I miss you guys so much! And if nothing else I want to at least explain why I suddenly stopped.
Last June I got caught up in thinking about everything I would be doing in the summer. I started journaling a lot, which I have continued doing. And I thought about the differences between blogging and jounaling.
There were a lot of things I didn't know. Like, I didn't know why I blogged, or anyone for that matter. Why do people post personal things on the Internet? That's crazy. How can someone come to trust online friends as closely as (sometimes more than) other friends? I did and I didn't know why. That frustrasted me a lot. I didn't know why someone would send me a gift just from getting to know me through my written expression through blogging. And yet, that happened. It's over my head a bit, just something I couldn't and still don't really get.
So before heading off to Thunder Bay for the camp I did I was sincerely planning on returning home to type up those journals. I was planning on typing up my whole summer here but that wouldn't have happened anyways because of the massive amounts of eternity that would take. Reading it alone would take a week if you were reading during all your spare time.
But my resistence to blogging grew during the summer. So I started posting vague, short summaries of events, rather than the details. I began to feel like no one was reading and eventually I just stopped. Sorry.
I've been missing you guys a lot! No lie, and for a while. Since I quit, I started another blog.

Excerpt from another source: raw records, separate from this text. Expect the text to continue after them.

Computed properties of ScCuP2Se6 (P-31c)

ScCuP2Se6 was modelled from ScAgP2Se6 (P-31c) by replacing Ag by Cu.

VASP relaxed the cell in r2SCAN+D3(BJ), with PBE PAW potentials (P, Sc_sv, Cu, Se), a 500 eV cutoff, Gaussian smearing of 0.02 eV. That geometry also served for the hybrid HSE06+D3(BJ) (VASP).

Computing times, on virtual CPUs of a shared Intel Xeon server
Method | k-points | One run
r2SCAN+D3(BJ) (VASP) | 4×4×2 | not given
r2SCAN+D3(BJ) (GPAW) | 4×4×2 | 10 min on 8 CPUs
Hartree-Fock (VASP) | 2×2×1 | not given
HSE06+D3(BJ) (VASP) | 2×2×1 | not given
One run is the wall time to compute the 20-atom cell from scratch, at fixed geometry with those k-points, plus any analysis of its bands, orbitals and charges, which differs between methods.

A machine-learned potential finds that this structure, once disturbed, distorts and gains at least 6 meV per atom. The formation energy's elemental references include orthorhombic P.

Property | Method and value
Band gap (eV) | r2SCAN+D3(BJ) gives 0.94, HSE06+D3(BJ) gives 1.70
Formation energy (eV/atom) | r2SCAN+D3(BJ) gives −0.600
Volume per atom (Å³) | r2SCAN+D3(BJ) gives 23.04
Harmonic-mean electron mass (m_e) | r2SCAN+D3(BJ) gives 1.277

In r2SCAN+D3(BJ) the gap is indirect; the valence edge is mainly Cu d and Se p. Hartree-Fock typically makes a semiconductor's gap 5.9 eV too wide. Hartree-Fock in the program VASP disagrees on the band gap, giving 8.47 eV.

At 0 K, the machine-learned potential MACE-MPA-0+D3(BJ) finds it unstable, with imaginary vibration at the zone centre (down to 45i cm⁻¹).

The crystal is trigonal (P-31c). Its primitive cell in extended XYZ format, in Å:
20
Lattice="6.3341 0 0 -3.167 5.4855 0 0 0 13.2598" pbc="T T T"
P 0 3.657 8.837
P 3.167 1.828 4.423
P 0 3.657 11.052
P 3.167 1.828 2.207
Sc 0 0 3.315
Sc 0 0 9.945
Se 5.266 1.837 8.255
Se -2.099 3.648 5.005
Se 2.11 3.642 8.255
Se 1.057 1.844 5.005
Se 2.125 0.007 8.255
Se 1.042 5.479 5.005
Se 4.209 0.007 11.635
Se -1.042 5.479 1.625
Se 1.068 1.837 11.635
Se 2.099 3.648 1.625
Se 4.224 3.642 11.635
Se -1.057 1.844 1.625
Cu 0 3.657 3.315
Cu 3.167 1.828 9.945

Crystal record: YBi3Cl12 (Im-3m)

This crystal was derived from ScF3 (R32) by replacing Sc by Bi, then replacing F by Cl, then replacing 25% of the Bi by Y in an ordered pattern.

Method
We optimised the atoms and lattice with plane-wave r2SCAN in VASP, keeping the symmetry. We then ran the hybrid HSE06@PBE (GPAW) on the result. For comparison we relaxed it with PBEsol (Quantum ESPRESSO).

Computing times, on virtual CPUs of a shared server
Method | k-points | One run
r2SCAN (VASP) | 4×4×4 | not given
r2SCAN (GPAW) | 4×4×4 | 3.6 min on 8 CPUs
PBEsol (Quantum ESPRESSO) | 4×4×4 | not given
HSE06@PBE (GPAW) | 2×2×2 | 73 s on 6 CPUs
One run is the wall time to compute the 16-atom cell from scratch, at fixed geometry with those k-points, plus any analysis of its bands, orbitals and charges, which differs between methods.

A machine-learned potential finds that this structure, once disturbed, distorts and gains at least 44 meV per atom. Spin-orbit coupling is left out of the properties listed below, though the crystal holds Bi.

Structure
The crystal is cubic (Im-3m). Its primitive cell in POSCAR format:
YBi3Cl12
1.0
5.3644 5.3644 -5.3644
-5.3644 5.3644 -5.3644
-5.3644 5.3644 5.3644
Cl Y Bi
12 1 3
Direct
0.7535 0.2465 0
0.75 0.75 0.5
0.25 0.25 0.5
0.2465 0.7535 0
0.7535 0 0.7535
0.75 0.5 0.25
0.2465 0 0.2465
0.25 0.5 0.75
0 0.7535 0.2465
0 0.2465 0.7535
0.5 0.75 0.75
0.5 0.25 0.25
0 0 0
0 0.5 0.5
0.5 0 0.5
0.5 0.5 0

Properties
Property | r2SCAN | HSE06@PBE | PBEsol
Band gap (eV) | 2.54 | 2.83 | 2.11
Formation energy (eV/atom) | −1.411 | n/a | −1.280
Volume per atom (Å³) | 38.59 | n/a | 38.00
Harmonic-mean electron mass (m_e) | 0.268 | n/a | n/a
Harmonic-mean hole mass (m_e) | 0.26 | n/a | n/a

In r2SCAN the gap is direct in this ordered cell; the valence edge is mainly Cl p and Bi s; the conduction edge is mainly Bi p.

Stability
At 0 K, local-orbital LDA in the program SIESTA finds it unstable, with imaginary vibration at the zone centre (down to 55i cm⁻¹).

What I really wanted was to come back to this though. I'll tell you what it is, it's no secret. But it's not like this blog. I refrained myself from letting myself often writing personal things. It's www.bottleoffanta.blogspot.com, check it out if you want. Doesn't make a difference to me anymore.
If you still pray for me at all, then thank you. If not, no worries! Don't go kicking yourself saying, "I'm so sorry! I thought you were dead so I started praying for your family instead!" Just kidding. Seriously, let's not joke about death. Mom just came to my door in tears for my aunt who has three brain aneurysms. She's not dead but my mom very worried about her because the doctors don't know how to treat her yet. And today, I just found out that a grade 10 at my school committed suicide yesterday. I never knew her but it's really awful.
That's all besides the point. I want to start blogging a bit more again. Maybe just slowly at first. As you may have guessed, a lot has happened since Semptember 15, 2008, so if you want to know anything just ask. Or about my summer too. Or if you missed me too, then please, please leave me a comment! I miss the community here sooo much. I love you guys, Steph.
1 comment:
Sorry if me sending you a gift freaked you out. My love language is gifting, I can't help it.